Cheddar is the most popular cheese in the United Kingdom, accounting for 51% of cheese sales, and is the second most popular cheese in the United States. It can be paired with a good bottle of wine, or melted between two rustic pieces of bread for a delicious grilled cheese sandwich.
Though today it is made worldwide, cheddar cheese originated in England, taking its name from the caves in Cheddar, in the county of Somerset. The constant temperature and humidity of the caves provided a perfect environment for the cheese to mature. The caves also give the cheeses a slightly earthy taste.
The town of Cheddar also developed a unique process for cheese making, where the slabs of curd were turned and piled on top of each other to help dray the whey and stretch the curd.
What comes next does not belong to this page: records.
[DFT-PBE] CdZnCl4, sheet, +2% in-plane biaxial strain: ionization potential = 7.9 eV
[PW91] CaF2-type nickel disilicide: volume = 14 Å³ per atom [experimental value: volume = 13.17 Å³/atom (diffraction)]
[PET-OMat-S (machine-learned potential)] YReFe2Si2 [No. 65]: volume = 15 Å³ per atom
[DFT-PBE] PbGa2O4 [No. 9]: calculated smallest direct gap = 3.455 eV
[PET-OMat-S (machine-learned potential)] LuCo3Ag2 [No. 191]: volume = 16 Å³ per atom
[HSE06@PBE] AuBS2 [No. 122]: calculated band gap = 2.4 eV
[DFT-r2SCAN] rocksalt vanadium(IV) carbide [No. 225]: volume = 9 Å³ per atom [experimental value: volume = 9.14 Å³/atom (diffraction)]
[SevenNet-l3i5+D3(BJ) (machine-learned potential)] WMoS2Se2 [P3m1], -1.2% biaxial strain in the (0001) plane (remark: without LO-TO splitting): top optical phonon = 427 cm⁻¹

This process is unique to cheddar cheese and creates a hard cheese with a firm body.
There are many varieties of cheddar, sold from supermarkets to gourmet stores. They range from a mild, nondescript flavor, to a very deep, nutty flavor. But true English Farmhouse Cheddar holds the status of Protected Designation of Origination, meeting strict standards of production, including where the milk comes from and where the cheese is made and aged.
Unlike the typical orange shrink-wrapped blocks we think of as cheddar in America, English Farmhouse Cheddar has a robust taste with a salty flavor and a faint sulphuric note. It is aged a minimum of 9 months, creating a strong, mature flavor. The cheese is bound by cloth and becomes harder and drier as it ages.
Cheddar cheese is naturally off white or pale yellow in color, but annatto and other colorings are sometimes added to give it a deep orange color. It was traditionally sold in cloth that had been soaked in lard to prevent contaminants while allowing the cheese to breathe. It was later sold packaged in black wax and can still be found in this packaging as well as shrink wrapped in plastic.